YOUR INSTRUCTIONS: Type the entries out once more. Match them exactly.

[Saved data entries]
_ _ _ _
| Formula | Symmetry | System | experimental value | Method | Result |
|---|---|---|---|---|---|
| InP | Cmc2₁ | - | InP (cubic, F-43m): density 4.79 g/cm³ | PBE | lattice parameter along the a axis 4.199 Å; cell length b 7.270 Å; unit-cell edge length c 6.889 Å; D_calc 4.605 g/cm3; mean nearest-neighbor separation 2.573 Å; average distance from P to its 4 nearest neighbors 2.575 Å |
| YAlN2 | R-3m | Hg substituting for Y, 1 in 7 | - | r2SCAN | lattice parameter along the a axis 3.173 Å; unit-cell edge length c 15.60 Å; doped-site bond distance d_avg, averaged over the 6 nearest neighbours 2.408 Å; volume change per atom -0.612 % |
| TiSiC₂ | P3m1 | - | - | r2SCAN | lattice parameter along the a axis 3.184 Å; unit-cell edge length c 21.34 Å |
| CaCl₂ | Fm3̄m | - | - | r2SCAN | lattice parameter along the a axis 6.704 Å |
| D019 MgCd₃ | P6₃/mmc | Hg_Cd defect, site fraction 1/18 | - | PBE | lattice parameter along the a axis 6.286 Å; unit-cell edge length c 5.120 Å; doped-site bond distance d_avg, averaged over the 12 nearest neighbours 3.144 Å; volume change per atom 0.133 % |
| GeBiSbTe₄ | R3m | - | - | r²SCAN+rVV10 | lattice parameter along the a axis 4.297 Å; unit-cell edge length c 41.79 Å; D_calc 6.810 g/cm3; mean nearest-neighbor separation 3.008 Å; average interlayer spacing 13.93 Å |
| Pb2MgSeTe2 | I4mm | - | - | r2SCAN | lattice parameter along the a axis 4.437 Å; unit-cell edge length c 18.55 Å; D_calc 7.029 g/cm3; mean nearest-neighbor separation 2.947 Å; shortest interatomic distance 2.694 Å |
| Al₄PAs₂Sb | P3m1 | - | - | r2SCAN | lattice parameter along the a axis 4.053 Å; unit-cell edge length c 13.38 Å; D_calc 3.581 g/cm3; mean nearest-neighbor separation 2.456 Å; shortest interatomic distance 2.384 Å |
| TaWCo₃Cu | R3m | - | - | LDA | lattice parameter along the a axis 4.687 Å; unit-cell edge length c 11.23 Å |
| Ti3S5Se | P3m1 | As substituting for S (site 2 of 5), 1 in 20 | - | PBE+D3(BJ) | lattice parameter along the a axis 3.375 Å; unit-cell edge length c 16.75 Å; doped-site bond distance d_avg, averaged over the 3 nearest neighbours 2.585 Å; volume change per atom -0.338 % |
| ZrZn₂Al | P4/mmm | Cd_Al defect, x_Cd = 25% | - | PBEsol | lattice parameter along the a axis 4.049 Å; unit-cell edge length c 4.041 Å; doped-site bond distance d_avg, averaged over the 12 nearest neighbours 2.894 Å; volume change per atom 2.078 % |
| TiNb₇N₈ | Pmm2 | Ta_Nb defect (site 5 of 5), x_Ta = 14.3% | - | r2SCAN | lattice parameter along the a axis 2.963 Å; cell length b 11.06 Å; unit-cell edge length c 5.136 Å; doped-site bond distance d_avg, averaged over the 6 nearest neighbours 2.198 Å; volume change per atom -0.011 % |
| Cd3Zn3TeS2Se3 | P31m | - | - | PBE | lattice parameter along the a axis 7.260 Å; unit-cell edge length c 6.906 Å; D_calc 5.068 g/cm3; mean nearest-neighbor separation 2.491 Å; shortest interatomic distance 2.364 Å |
| Ta₄W₂CN₅ | Pm | - | - | r2SCAN | lattice parameter along the a axis 5.237 Å; cell length b 2.901 Å; unit-cell edge length c 8.952 Å |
_ _ _ _
SOLUTION FOR THIS PROBLEM:
| Formula | Symmetry | System | experimental value | Method | Result |
|---|---|---|---|---|---|
| InP | Cmc2₁ | - | InP (cubic, F-43m): density 4.79 g/cm³ | PBE | lattice parameter along the a axis 4.199 Å; cell length b 7.270 Å; unit-cell edge length c 6.889 Å; D_calc 4.605 g/cm3; mean nearest-neighbor separation 2.573 Å; average distance from P to its 4 nearest neighbors 2.575 Å |
| YAlN2 | R-3m | Hg substituting for Y, 1 in 7 | - | r2SCAN | lattice parameter along the a axis 3.173 Å; unit-cell edge length c 15.60 Å; doped-site bond distance d_avg, averaged over the 6 nearest neighbours 2.408 Å; volume change per atom -0.612 % |
| TiSiC₂ | P3m1 | - | - | r2SCAN | lattice parameter along the a axis 3.184 Å; unit-cell edge length c 21.34 Å |
| CaCl₂ | Fm3̄m | - | - | r2SCAN | lattice parameter along the a axis 6.704 Å |
| D019 MgCd₃ | P6₃/mmc | Hg_Cd defect, site fraction 1/18 | - | PBE | lattice parameter along the a axis 6.286 Å; unit-cell edge length c 5.120 Å; doped-site bond distance d_avg, averaged over the 12 nearest neighbours 3.144 Å; volume change per atom 0.133 % |
| GeBiSbTe₄ | R3m | - | - | r²SCAN+rVV10 | lattice parameter along the a axis 4.297 Å; unit-cell edge length c 41.79 Å; D_calc 6.810 g/cm3; mean nearest-neighbor separation 3.008 Å; average interlayer spacing 13.93 Å |
| Pb2MgSeTe2 | I4mm | - | - | r2SCAN | lattice parameter along the a axis 4.437 Å; unit-cell edge length c 18.55 Å; D_calc 7.029 g/cm3; mean nearest-neighbor separation 2.947 Å; shortest interatomic distance 2.694 Å |
| Al₄PAs₂Sb | P3m1 | - | - | r2SCAN | lattice parameter along the a axis 4.053 Å; unit-cell edge length c 13.38 Å; D_calc 3.581 g/cm3; mean nearest-neighbor separation 2.456 Å; shortest interatomic distance 2.384 Å |
| TaWCo₃Cu | R3m | - | - | LDA | lattice parameter along the a axis 4.687 Å; unit-cell edge length c 11.23 Å |
| Ti3S5Se | P3m1 | As substituting for S (site 2 of 5), 1 in 20 | - | PBE+D3(BJ) | lattice parameter along the a axis 3.375 Å; unit-cell edge length c 16.75 Å; doped-site bond distance d_avg, averaged over the 3 nearest neighbours 2.585 Å; volume change per atom -0.338 % |
| ZrZn₂Al | P4/mmm | Cd_Al defect, x_Cd = 25% | - | PBEsol | lattice parameter along the a axis 4.049 Å; unit-cell edge length c 4.041 Å; doped-site bond distance d_avg, averaged over the 12 nearest neighbours 2.894 Å; volume change per atom 2.078 % |
| TiNb₇N₈ | Pmm2 | Ta_Nb defect (site 5 of 5), x_Ta = 14.3% | - | r2SCAN | lattice parameter along the a axis 2.963 Å; cell length b 11.06 Å; unit-cell edge length c 5.136 Å; doped-site bond distance d_avg, averaged over the 6 nearest neighbours 2.198 Å; volume change per atom -0.011 % |
| Cd3Zn3TeS2Se3 | P31m | - | - | PBE | lattice parameter along the a axis 7.260 Å; unit-cell edge length c 6.906 Å; D_calc 5.068 g/cm3; mean nearest-neighbor separation 2.491 Å; shortest interatomic distance 2.364 Å |
| Ta₄W₂CN₅ | Pm | - | - | r2SCAN | lattice parameter along the a axis 5.237 Å; cell length b 2.901 Å; unit-cell edge length c 8.952 Å |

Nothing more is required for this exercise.